Dubai’s credit risk returned this year to levels it hasn’t seen since late 2008 amid the global credit crisis, after state-linked companies paid or refinanced at least $3.75 billion since the start of 2012. Five-year credit default swaps, which protect investors against non-payment of debt, dropped 130 basis points in the past year to 220 on July 5, according to CMA. Middle East contracts fell 13 basis points, on average, to 302 in the period.
Still, property prices in Dubai are likely to ease “due to high levels of future supply, limited debt availability and more mature market regulations,” Alan Robertson, chief executive officer for the Middle East and North Africa at Jones Lang LaSalle, said by e-mail yesterday.

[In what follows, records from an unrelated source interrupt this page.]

Formula & Symmetry & System & Theory & Remark & Result \\
\hline
Sr12LaGa3P12 & I4 & interstitial P & ML-r2SCAN with HSE06 band edges & further charges may be stable & E(0/−) - E_VBM 0.88 eV \\
NbSi electrode on Al₂O₃ & - & - & ML-r2SCAN & a learned potential made the glass; this method failed a lab check & effective workfunction Φ_eff 4.10 eV \\
amorphous zirconium-germanium-antimony (8 at.% Zr, 24 at.% Ge and 68 at.% Sb) & - & - & ML-r2SCAN & a learned potential made the glass & ε(0) 32.2 \\
CuGa₂ on a BeTe(110) substrate & - & - & ML-r2SCAN with HSE06 band edges & this method failed a lab check & n-SBH 1.66 eV \\
Ni2In3 on AlGaAs2(001) & - & - & ML-r2SCAN with HSE06 band edges & this method failed a lab check & n-SBH 0.99 eV \\
GdO₁₆TaZr₆ & I4̄m2 & - & ML-r2SCAN+U & - & estimated band gap 4.35 eV \\
cobalt-titanium-boron metallic glass (73 at.% Co, 12 at.% Ti and 15 at.% B) & - & - & ML-r2SCAN & a learned potential made the glass & density ρ 7.90 g/cm³ \\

Investors dumping emerging-market assets sold debt of Dubai property companies last month amid an emerging-market rout triggered by Federal Reserve plans to trim its bond-buying program. Nakheel’s debt isn’t rated, while Emaar’s bonds non-investment grade at Moody’s Investors Service and Standard & Poor’s.
“Dubai’s real estate is still considered a risky sector,” said Montasser Khelifi, Dubai-based senior manager for global markets at Quantum Investment Bank Ltd. “When there’s turmoil in the bond market, investors sell the debt, even though new projects in Dubai are announced regularly these days.”
Nakheel’s business prospects are improving. The company said in May it sold 471 villas valued at almost 1.9 billion dirhams. The developer also expects to sign an agreement with banks to extend the maturity by eight years from 2015 on 8 billion dirhams of debt, a spokeswoman said last month.
Investing in Nakheel’s sukuk may be a risk worth taking, Khelifi said. “While its very possible Nakheel won’t have the money to repay the bonds, it’s good news that they’re seeking to refinance their debt,” he said.